Data ranges

A data range expresses bounds on data space of some dimensionality. For example, the simplest data range is just a set of two scalars representing (low, high) bounds in 1-D. Data ranges are commonly used in plots to determine the range of plot axes.

Data ranges are typically associated to a data source, with their bounds set to auto, which means that they automatically scale to fit the data source bounds. Each data source can be associated with multiple ranges, and each data range can be associated with multiple data sources.

Interface

The basic interface for data sources is defined in AbstractDataRange and BaseDataRange.

This is a summary of the most important attributes and methods (see the docstrings of this class for more details):

Attributes

sources

A list of data sources associated to the data range. Concrete implementations of data range listen to the event data_changed and refresh their bounds as appropriate (e.g., when the bounds are set to auto).

low

The actual value of the lower bounds of the range. The correct way to set it is to use the low_setting attribute.

high

The actual value of the upper bounds of the range. The correct way to set it is to use the high_setting attribute.

low_setting

Setting for the lower bound of the range. This can either be a valid lower bound value, or auto (default), in which case the lower bound is set automatically from the associated data sources.

high_setting

Setting for the upper bound of the range. This can either be a valid upper bound value, or auto (default), in which case the upper bound is set automatically from the associated data sources.

Methods

add(*datasources)

Convenience method to associate one or more data sources to the range. The method avoids adding the same data source twice.

remove(*datasources)

Convenience method to remove one or more data sources from the range. If one of the data sources is not associated with the range, it is ignored.

clip_data(data)

Given an array of data values of the same dimensionality as the range, return a list of data values that are inside the range.

mask_data(data)

Given an array of data values of the same dimensionality as the range, this method returns a mask array of the same length as data, filled with 1s and 0s corresponding to whether the data value at that index is inside or outside the range.

bound_data(data)

Given an array of monotonic data values of the same dimensionality as the range, returns a tuple of indices (start, end) corresponding to the first and last elements that fall within the range.

Events

The basic data range interface defines a single event, updated, which is fired when the bound values change. The value of the event is a tuple (low_bound, high_bound).

List of Chaco data ranges

There are two data range implementations in Chaco, one for 1D and one for 2D ranges:

DataRange1D

DataRange1D represents a 1D data range.
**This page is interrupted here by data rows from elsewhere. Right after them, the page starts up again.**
Simulation summary

rhombohedral Mo3 Nb1 (space group R-3m) by PBEsol => bulk resistivity × MFP, basal plane 8.190 10⁻¹⁶ Ω m², (ρλ)_c 7.580 10⁻¹⁶ Ω m²
B2 CoFe, -1% (001) biaxial strain by PBE => theoretical band gap 0.00 eV [experimental value: unstrained CoFe (phase not stated): band gap 0 eV (metallic, no gap)]
monoclinic Ge3 Si3 Sn2 (space group Pm) by PBE => ΔHf 0.12 eV/atom
tetragonal Lu1 S4 Ta1 (space group P-4m2) by revPBE => theoretical band gap 0.00 eV
rhombohedral Cu4 Ni1 (space group R-3m) by SCAN (remark: doubtful: it includes the strain energy of another functional's geometry) => ΔHf 0.02 eV/atom
tetragonal Mg3 O4 Zn1 (space group P4/mmm), at a pressure of 5 GPa by PBEsol => volumetric change -2.779 %
VTaO4 (space group I-4m2), -3% biaxial strain in the (110) plane, other dimensions held by PBEsol => near-Fermi-level density of states (DOS, window half-width ≈ 0.2 eV) 0.500 states/eV per atom, spin polarization ratio near the Fermi energy 90.39 %, maximum site-projected spin moment 1.690 Bohr magnetons, E_strain 27.00 meV atom⁻¹, average in-plane stress (tensile positive) -11.70 GPa
hexagonal Al1 C4 Si1 Ti6 (space group P-6m2), +3% biaxial (0001) strain at constant perpendicular cell length by r2SCAN (remark: doubtful: the average over energy may be far from the value at the Fermi level itself, and can even change the other way) => near-Fermi-level density of states (DOS, window half-width ≈ 0.4 eV) 0.308 states/eV per atom
trigonal Pb1 S6 Zn5 (space group P3m1), constrained to the HgZn5S6 lattice by HSE06+D3(BJ) => theoretical band gap 1.58 eV
ZnHg5S6 (space group Pm) by PBE+D3(BJ) => average volume per atom 24.9 A^3/atom
tetragonal I1 La1 Na1 Sb1 (space group P4/mmm) by PET-OMat-S (machine-learned potential) => polycrystalline shear modulus in the Voigt-Reuss-Hill approximation 17.64 GPa, VRH Young's modulus 45.35 GPa, elastic modulus C11 64.52 GPa, elastic modulus C12 37.64 GPa, elastic modulus C13 12.82 GPa, elastic modulus C33 64.35 GPa
tetragonal Mo1 O6 W1 (space group P4/n) by PET-OMat-S (machine-learned potential) (remark: without LO-TO splitting) => highest-frequency Γ mode without LO–TO splitting 983 cm⁻¹
sphalerite (ZnS), +1.5% (110) biaxial strain by PBEsol => E_strain 3.650 meV atom⁻¹, average in-plane stress (tensile positive) 2.159 GPa
orthorhombic CaBr2 by PW91 => average volume per atom 33.5 A^3/atom [experimental value: volume 32.74 Å³/atom (diffraction)]
tetragonal Al2 Bi1 O6 Sc1 (space group I-42m), at a pressure of 2.5 GPa by LDA => theoretical band gap 2.72 eV
Zn4Te3S (space group P-43m), -2.4% biaxial strain in the (001) plane, other dimensions held by rSCAN => me* 0.26 m_e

This subclass adds several more ways to control the bound of the range given the associated data sources.

First of all, a new parameter, tight_bounds, controls whether the bounds should fit exactly the range of the associated data sources (the default is True). If it is False, the range adds some padding on either side of the data, controlled by margin, which is expressed as a precentage of the full data width.

Second, DataRange1D defines a new setting, track for low_setting and high_setting. When one of the bounds is set to track, it follows the other bound by the amount set in tracking_amount.

Third, bounds can be computed using a user-supplied function specified in bounds_func. The function takes the arguments (data_low, data_high, margin, tight_bounds), where data_low and data_high are the bounds computed after taking into account the auto or track settings, and margin and tight_bounds are defined as above.

The logic of computing the bounds is implemented in the function calc_bounds() in chaco.data_range_1d.

DataRange2D

DataRange2D represents a 2D data range. Under the hood, it is implemented using two DataRange1D objects, one for each dimension, which are stored in the x_range and y_range attributes. These can be accessed directly if one wants to use the full flexibility of the DataRange1D class.

The data range bounds, low and high, return 2-elements tuples containing the bounds for for the two dimensions.